Amanda Black proves her star power
Stardom, like genius, is fairly easy to recognise but almost impossible to define.
All we know is that it exists by public consent.
When a sufficient number of customers decide that a performer is a star by buying their music, then she or he is a star.
That theory seem to be true for the Eastern Cape music sensation Amanda Antony, known to her fans as Amanda Black.
The 2015 Idols top 10 contestant, who has dropped her debut album, has proven she has that star quality.
Her album, Amazulu, was released three weeks ago and it has gone platinum, selling more than 40000 copies.
To reach platinum status, an artist needs to sell 40000 copies.
With the industry hard hit by music piracy, for any musician to sell 20000 copies is a feat.
Black joins a special league of Eastern Cape singers who have broken record sales in recent years, Zahara and Nathi Mankayi.
The newcomer born in Gcuwa, but raised in Port Elizabeth in the Eastern Cape, is on cloud nine.
She says her CD's success in just a month of release was due to hard work by her and her team.
"Wow! I am still overwhelmed by the performance of the album. We did not expect it to come to this so early, but I had hope," Black says.
"I can say our hard work has finally paid off. I still cannot believe that people have embraced my music this way.

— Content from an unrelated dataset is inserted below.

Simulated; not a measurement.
{"material": "amorphous SiO₂/largely crystalline HfO₂ with an oxide layer of 50% Ba and 50% Sr", "family": "dipole layers between amorphous silica and largely crystalline hafnia", "design": {"dopant": "Ba", "codopant": "Sr", "share": 50}, "added_cations_1e14_per_cm2": {"Ba": 3.63, "Sr": 3.63}, "method": "Learned potentials made this structure. NEP89 quenched the two films, and PET-MAD relaxed them, and then, with every mass set to 25 u, melted the middle of the stack at 5000 K, held it at 3200 K for 4.5 ps, cooled it to 1400 K in 9 ps and then to 100 K, and relaxed it. r²SCAN at 500 eV (PAW, Γ point, dipole correction) then relaxed it for up to 12 steps, towards 0.12 eV/Å. Atoms tagged 0 stayed where the potentials put them, and those tagged 2 moved as one body. The undoped stacks' and crystalline oxides' values were calculated beforehand in the DFT code, with the same PAW files. A threshold shift is the vacuum step of a blank, which is the same stack with a layer of HfO₂, less this stack's.", "check_against_measurements": "This method missed its check: for six elements, differences between mean shifts were 0.32 V off, where 0.25 was allowed and predicting no change gives 0.44. That supports a large change's direction, and not its size. The other quantities are unchecked. No measured shift was compared for Ba. Measured with Sr alone, in other stacks: the most negative of five caps of unknown dose (Kirsch et al., Applied Physics Letters, 2008), whose shifts were 0.25 to 0.6 V in size (Sivasubramani et al., VLSI Symposium 2007).", "limits": "There is no silicon channel, gate metal or fixed charge, and the layer was put at the interface by hand. The potentials have no explicit long-range electrostatics. PET-MAD's energies favour large dipoles more than r²SCAN's do, so it probably exaggerates differences between layers. The slab's free faces can set its gap. The melt's height is fixed by an assumed volume for each oxide, which the added thickness mostly repeats.", "note": "This is one small glass. Its step scatters from glass to glass by 0.6 to 1.2 V, depending on the layer, so only the mean of many is a prediction. A state's shares are as the DFT code divides it among the atoms, and another division would give other shares.", "zero_of_the_shifts": "The blank only adds HfO₂ to HfO₂, which should shift nothing, yet its vacuum step lies 0.26 ± 0.05 V from that of the stack with no layer, for an unknown cause. So the zero of these shifts is unsure by about that much, and those from the blank were mostly more negative than the measured ones.", "threshold_shift_of_all_cells_V": {"mean": -1.174, "standard_error": 0.09, "cells": 127, "mean_from_the_stack_with_no_layer": -0.912}, "r2SCAN": {"vacuum_step_hafnia_less_silica_eV": -0.702, "slab_gap_eV": 3.667, "highest_filled_state_shares": {"O": 0.93, "Si": 0.0, "Hf": 0.05, "Sr": 0.0, "Ba": 0.01}, "lowest_empty_state_shares": {"O": 0.39, "Si": 0.0, "Hf": 0.61, "Sr": 0.0, "Ba": 0.0}, "threshold_shift_V": -1.127, "largest_force_left_eV_per_angstrom": 0.095, "dopants": {"Ba": {"effective_coordination_number": 5.46, "oxygen_bond_angstrom": 2.711, "share_of_its_oxygens_on_Si": 0.55, "share_of_its_oxygens_on_Hf": 0.45}, "Sr": {"effective_coordination_number": 4.77, "oxygen_bond_angstrom": 2.499, "share_of_its_oxygens_on_Si": 0.52, "share_of_its_oxygens_on_Hf": 0.52}}, "Si_O_Si_bridges": 43, "oxygens_on_one_Si": 10, "O_O_bonds": 0}, "structure_from_the_learned_potentials": {"cell_angstrom": [10.5, 10.5, 29.0], "elements": "O O Si O O Si O O O O Si Si O Si O O Si Si Si O Si O O O Si Si O O O O Si Si O O O O Si O O O O O Si O Si Si O Si O O O O Si O O O O O O O O Si O Si Si Si O O Si O O O O O Hf O O O O O O Hf Hf Hf Hf O Hf Hf O O O O O O O Hf O Hf O O O O O O Hf O Hf Hf O O Hf O Hf O O O O O Hf Hf Hf O O Hf O O O Hf O O O Hf Hf O O Hf O O O O Hf Hf O O Sr O O Ba Sr O O O Sr O O Ba O Ba Ba Sr", "tags": "1001110011011110011100101001010001101000000101000011000101100111111101012112212121111221111122222121122112221122212211111111222211122122121122221111111111111111", "positions_angstrom": [[7.266, 5.403, 13.269], [4.109, 6.675, 7.193], [1.584, 4.051, 7.716], [9.214, 6.908, 14.812], [6.316, 6.381, 11.04], [9.197, 3.924, 10.973], [2.352, 7.379, 5.44], [8.678, 5.124, 7.333], [1.9, 4.201, 9.329], [9.003, 3.409, 9.453], [1.629, 8.667, 6.16], [7.688, 6.229, 11.996], [0.045, 8.883, 13.674], [1.518, 10.41, 11.228], [3.962, 2.406, 9.634], [1.655, 8.47, 7.786], [7.398, 9.168, 8.249], [1.69, 9.09, 13.949], [6.516, 10.335, 10.731], [2.697, 3.357, 11.752], [3.836, 0.393, 6.018], [2.869, 3.189, 7.248], [2.369, 7.653, 14.222], [0.127, 3.354, 7.552], [1.248, 2.849, 12.37], [7.943, 5.652, 5.969], [7.91, 9.407, 5.149], [0.387, 9.456, 10.735], [6.96, 10.434, 7.329], [2.337, 9.798, 12.551], [5.672, 6.67, 7.613], [6.789, 10.482, 5.708], [5.194, 10.15, 5.468], [2.603, 0.243, 10.032], [5.858, 7.781, 14.021], [5.534, 3.272, 6.374], [9.137, 8.071, 13.719], [0.074, 8.82, 5.672], [6.182, 8.06, 8.308], [6.534, 6.389, 6.281], [7.602, 4.289, 5.097], [2.514, 9.981, 5.766], [3.943, 3.288, 6.019], [5.148, 10.471, 9.873], [9.007, 8.393, 5.875], [6.423, 9.234, 13.764], [3.984, 0.674, 7.623], [2.973, 6.073, 6.187], [8.116, 2.613, 7.0], [3.692, 1.853, 5.264], [8.313, 3.107, 12.069], [8.788, 5.496, 10.975], [9.042, 3.619, 7.848], [3.614, 4.779, 5.364], [7.008, 1.477, 5.064], [0.157, 3.862, 11.674], [8.846, 6.849, 5.322], [0.995, 1.374, 11.772], [5.651, 2.627, 12.797], [8.65, 8.45, 7.473], [5.913, 5.393, 8.581], [3.892, 0.798, 9.246], [7.096, 1.299, 10.92], [6.753, 2.678, 11.692], [3.166, 3.681, 10.23], [5.74, 5.14, 10.148], [8.511, 7.615, 12.268], [4.144, 4.983, 10.455], [7.038, 2.917, 5.834], [7.631, 9.541, 9.795], [1.665, 5.462, 6.938], [6.227, 9.673, 12.178], [0.417, 6.058, 23.93], [4.433, 2.002, 15.884], [10.25, 4.416, 19.406], [8.057, 7.799, 21.921], [5.337, 0.804, 22.116], [6.755, 2.413, 20.206], [8.102, 2.547, 23.876], [9.414, 1.837, 15.881], [0.412, 2.558, 23.935], [5.299, 0.104, 16.745], [1.684, 7.716, 19.876], [6.774, 4.444, 20.021], [3.367, 4.373, 19.534], [0.41, 9.56, 23.936], [6.809, 4.298, 23.503], [5.16, 7.96, 19.273], [6.77, 9.238, 19.724], [7.078, 3.736, 16.34], [6.742, 6.574, 19.513], [5.326, 4.231, 18.665], [8.057, 4.296, 21.918], [8.101, 9.544, 23.881], [5.336, 4.303, 22.113], [1.559, 7.809, 23.507], [0.087, 0.806, 22.119], [0.098, 0.751, 19.885], [2.807, 7.815, 21.92], [9.971, 2.633, 20.382], [5.652, 10.311, 14.716], [8.057, 0.795, 21.923], [5.336, 7.807, 22.115], [1.516, 1.593, 18.842], [3.154, 0.648, 19.676], [0.084, 7.808, 22.12], [4.221, 2.554, 22.402], [6.808, 7.799, 23.506], [5.398, 8.652, 17.382], [3.826, 2.519, 20.267], [1.557, 0.808, 23.51], [8.106, 6.043, 23.876], [9.472, 2.553, 22.404], [3.725, 0.39, 17.85], [5.66, 2.552, 23.93], [2.853, 9.56, 23.88], [10.299, 3.779, 17.518], [8.255, 4.181, 18.826], [5.022, 3.74, 16.686], [8.506, 7.814, 19.451], [8.441, 2.619, 17.33], [4.657, 5.369, 15.696], [4.25, 9.526, 20.313], [7.425, 0.609, 19.754], [2.808, 4.306, 21.917], [2.858, 6.058, 23.871], [2.855, 2.562, 23.879], [9.474, 6.052, 22.404], [6.734, 1.061, 17.733], [3.053, 4.016, 17.575], [0.115, 7.825, 18.777], [9.47, 9.555, 22.407], [6.806, 0.798, 23.507], [4.267, 6.033, 20.308], [5.664, 6.052, 23.927], [4.225, 6.055, 22.398], [9.384, 6.04, 20.301], [0.086, 4.303, 22.119], [1.551, 9.798, 20.07], [9.254, 9.691, 20.322], [1.562, 4.306, 23.505], [4.22, 9.556, 22.406], [5.659, 9.552, 23.934], [2.807, 0.812, 21.924], [0.099, 7.804, 9.277], [1.833, 10.192, 15.13], [9.084, 0.966, 18.558], [2.283, 6.458, 16.518], [6.892, 6.778, 16.027], [1.552, 5.424, 19.57], [1.35, 2.982, 13.949], [3.133, 7.675, 18.602], [1.69, 2.104, 16.408], [8.03, 9.242, 14.207], [8.243, 8.064, 17.582], [4.344, 6.001, 13.247], [6.444, 3.761, 10.5], [9.716, 9.735, 16.38], [9.21, 4.154, 14.441], [3.928, 1.246, 13.613]]}, "structure_after_r2SCAN": {"cell_angstrom": [10.5, 10.5, 29.0], "elements": "O O Si O O Si O O O O Si Si O Si O O Si Si Si O Si O O O Si Si O O O O Si Si O O O O Si O O O O O Si O Si Si O Si O O O O Si O O O O O O O O Si O Si Si Si O O Si O O O O O Hf O O O O O O Hf Hf Hf Hf O Hf Hf O O O O O O O Hf O Hf O O O O O O Hf O Hf Hf O O Hf O Hf O O O O O Hf Hf Hf O O Hf O O O Hf O O O Hf Hf O O Hf O O O O Hf Hf O O Sr O O Ba Sr O O O Sr O O Ba O Ba Ba Sr", "tags": "1001110011011110011100101001010001101000000101000011000101100111111101012112212121111221111122222121122112221122212211111111222211122122121122221111111111111111", "positions_angstrom": [[7.265, 5.527, 13.248], [4.109, 6.675, 7.193], [1.584, 4.051, 7.716], [9.214, 7.116, 14.78], [6.29, 6.464, 11.007], [9.19, 4.034, 10.945], [2.352, 7.379, 5.44], [8.678, 5.124, 7.333], [1.924, 4.212, 9.316], [8.998, 3.471, 9.447], [1.629, 8.667, 6.16], [7.662, 6.338, 11.964], [-0.041, 9.098, 13.546], [1.44, 10.544, 11.123], [4.038, 2.479, 9.589], [1.655, 8.47, 7.786], [7.398, 9.168, 8.249], [1.591, 9.282, 13.848], [6.532, 10.416, 10.694], [2.687, 3.312, 11.706], [3.836, 0.393, 6.018], [2.869, 3.189, 7.248], [2.242, 7.826, 14.083], [0.127, 3.354, 7.552], [1.175, 2.928, 12.269], [7.943, 5.652, 5.969], [7.91, 9.407, 5.149], [0.361, 9.546, 10.609], [6.96, 10.434, 7.329], [2.26, 9.985, 12.463], [5.672, 6.67, 7.613], [6.789, 10.482, 5.708], [5.194, 10.15, 5.468], [2.568, 0.402, 9.977], [5.828, 7.921, 13.987], [5.534, 3.272, 6.374], [9.082, 8.242, 13.654], [0.074, 8.82, 5.672], [6.182, 8.06, 8.308], [6.534, 6.389, 6.281], [7.602, 4.289, 5.097], [2.514, 9.981, 5.766], [3.943, 3.288, 6.019], [5.143, 10.543, 9.87], [9.007, 8.393, 5.875], [6.368, 9.383, 13.724], [3.984, 0.674, 7.623], [2.973, 6.073, 6.187], [8.116, 2.613, 7.0], [3.692, 1.853, 5.264], [8.36, 3.186, 12.056], [8.754, 5.599, 10.931], [9.042, 3.619, 7.848], [3.614, 4.779, 5.364], [7.008, 1.477, 5.064], [0.182, 4.035, 11.574], [8.846, 6.849, 5.322], [0.831, 1.49, 11.627], [5.712, 2.618, 12.75], [8.65, 8.45, 7.473], [5.913, 5.393, 8.581], [3.907, 0.872, 9.229], [7.169, 1.365, 10.839], [6.816, 2.718, 11.661], [3.192, 3.703, 10.215], [5.742, 5.182, 10.158], [8.476, 7.731, 12.212], [4.146, 5.015, 10.474], [7.038, 2.917, 5.834], [7.623, 9.565, 9.783], [1.665, 5.462, 6.938], [6.201, 9.776, 12.132], [0.116, 6.299, 23.745], [4.218, 2.174, 15.706], [9.977, 4.659, 19.191], [7.756, 8.04, 21.736], [5.036, 1.044, 21.931], [6.491, 2.652, 20.007], [7.8, 2.788, 23.691], [9.162, 2.013, 15.738], [0.111, 2.799, 23.75], [5.044, 0.281, 16.6], [1.423, 7.96, 19.702], [6.529, 4.664, 19.837], [3.11, 4.599, 19.342], [0.109, 9.801, 23.751], [6.508, 4.539, 23.318], [4.873, 8.176, 19.108], [6.47, 9.454, 19.571], [6.815, 3.942, 16.189], [6.47, 6.802, 19.298], [5.056, 4.486, 18.49], [7.756, 4.537, 21.733], [7.8, 9.785, 23.696], [5.035, 4.544, 21.928], [1.258, 8.05, 23.322], [-0.214, 1.047, 21.934], [-0.192, 0.994, 19.719], [2.506, 8.056, 21.735], [9.712, 2.89, 20.19], [5.553, 10.464, 14.62], [7.756, 1.036, 21.738], [5.035, 8.047, 21.93], [1.216, 1.794, 18.646], [2.856, 0.877, 19.494], [-0.216, 8.049, 21.935], [3.92, 2.795, 22.217], [6.507, 8.04, 23.321], [5.135, 8.851, 17.233], [3.53, 2.749, 20.082], [1.256, 1.049, 23.325], [7.805, 6.284, 23.691], [9.171, 2.794, 22.22], [3.448, 0.626, 17.678], [5.359, 2.793, 23.745], [2.552, 9.801, 23.696], [10.029, 4.051, 17.291], [7.99, 4.414, 18.62], [4.771, 3.927, 16.515], [8.226, 8.05, 19.287], [8.175, 2.813, 17.162], [4.406, 5.537, 15.513], [3.945, 9.758, 20.13], [7.133, 0.819, 19.584], [2.507, 4.547, 21.732], [2.557, 6.299, 23.686], [2.554, 2.802, 23.694], [9.173, 6.293, 22.219], [6.457, 1.251, 17.582], [2.796, 4.189, 17.392], [-0.153, 8.055, 18.612], [9.169, 9.796, 22.222], [6.505, 1.039, 23.322], [3.963, 6.293, 20.118], [5.363, 6.293, 23.742], [3.924, 6.296, 22.214], [9.091, 6.262, 20.114], [-0.215, 4.544, 21.934], [1.261, 10.031, 19.903], [8.959, 9.927, 20.139], [1.261, 4.547, 23.32], [3.919, 9.797, 22.221], [5.358, 9.792, 23.749], [2.506, 1.053, 21.739], [0.105, 7.788, 9.291], [1.738, 10.359, 15.04], [8.8, 1.194, 18.4], [1.989, 6.605, 16.379], [6.761, 6.842, 15.968], [1.285, 5.646, 19.345], [1.233, 3.065, 13.846], [2.832, 7.917, 18.394], [1.588, 2.198, 16.246], [7.974, 9.409, 14.132], [7.986, 8.317, 17.421], [4.197, 6.321, 13.123], [6.485, 3.831, 10.506], [9.574, 9.918, 16.307], [9.224, 4.314, 14.406], [3.875, 1.393, 13.448]]}, "run_times": ["melt and quench of 2 cells with the learned potential PET-MAD, 64 runs (160 atoms): 2,020 to 5,320 s each on 4 vCPUs (AMD EPYC, Intel Xeon).", "r²SCAN relaxation, 127 runs (160 atoms): 115 to 1,219 s each on 16 vCPUs (AMD EPYC, Intel Xeon).", "HSE06 single point, 4 runs (160 atoms): 393 to 486 s each on 16 vCPUs (AMD EPYC)."]}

My parents and grandparents are the biggest fans."
When the 22-year-old went to the studio she had one thing in her mind, to create a unique sound that defines her.
For Black, whose professional career started this year, everything still seems unreal.
But, she is sure of one thing, that she is where she always wanted to be.
"This whole experience is surreal for me. I am living my dream. Ambitiouz Entertainment saw something in me that I am yet to discover.
"I've always believed that talent can take you so far and a great team can take that further. I'm blessed to be living my dream.
"And now the real hard work begins as I build from this point onwards."
The songwriter and guitarist prefers to define her sound as Afro-soul fused with hip-hop, a bit of blues and R&B. Her lyrics are in Xhosa and English.
Amazulu, the title track, is a fusion of African-inspired beats with soul music and strong lyrical content with a powerful voice that makes this song a hit in its own category in the industry.
"In this album we have taken the creativity to another level. If you listen to Amazulu, I used a hip-hop beat and it worked well.
"The album is inspired by different sounds because of the music I listened to when I was growing up. I used to like the music of the late Whitney Houston.
"I have tried to fuse digital and live sounds."
For the offering she worked with a team of young and talented songwriters and producers, such as Sjava and Lunatik, who produced K.O's famous song Caracara, and Ameni, featuring Ms Pru, Fifi Cooper and Emtee among others.
In the new album she also used the songwriting skills of people like Crister Kobedi and Flame.
"My songs are about my feelings. The inspiration depends on how I feel that day.
"The process of writing is a very spiritual and emotional process for me," Black says. "Sometimes I sit down with my guitar and the lyrics will start flowing. Some of the songs are guided by the beat."
Black who made it to the Idols Top 7 last year, began singing while in preschool.
Her friends recently reminded her how she sang a song called Umam'uyajabula everyday when she came back from preschool.
It was only at the age of 12 she started publicly performing, taking part in a talent search and performing.
At the age of 16, her mother bought her a guitar, whose strings she broke from time to time as she struggled with her playing lessons.
Black studied music education at Nelson Mandela Metropolitan University in Port Elizabeth, where she majored in opera.
She graduated in April last year, and began writing her music.
"I remember at the age of six I was performing at family events. It was easy for me to choose music as a career because I have been doing this since I was young."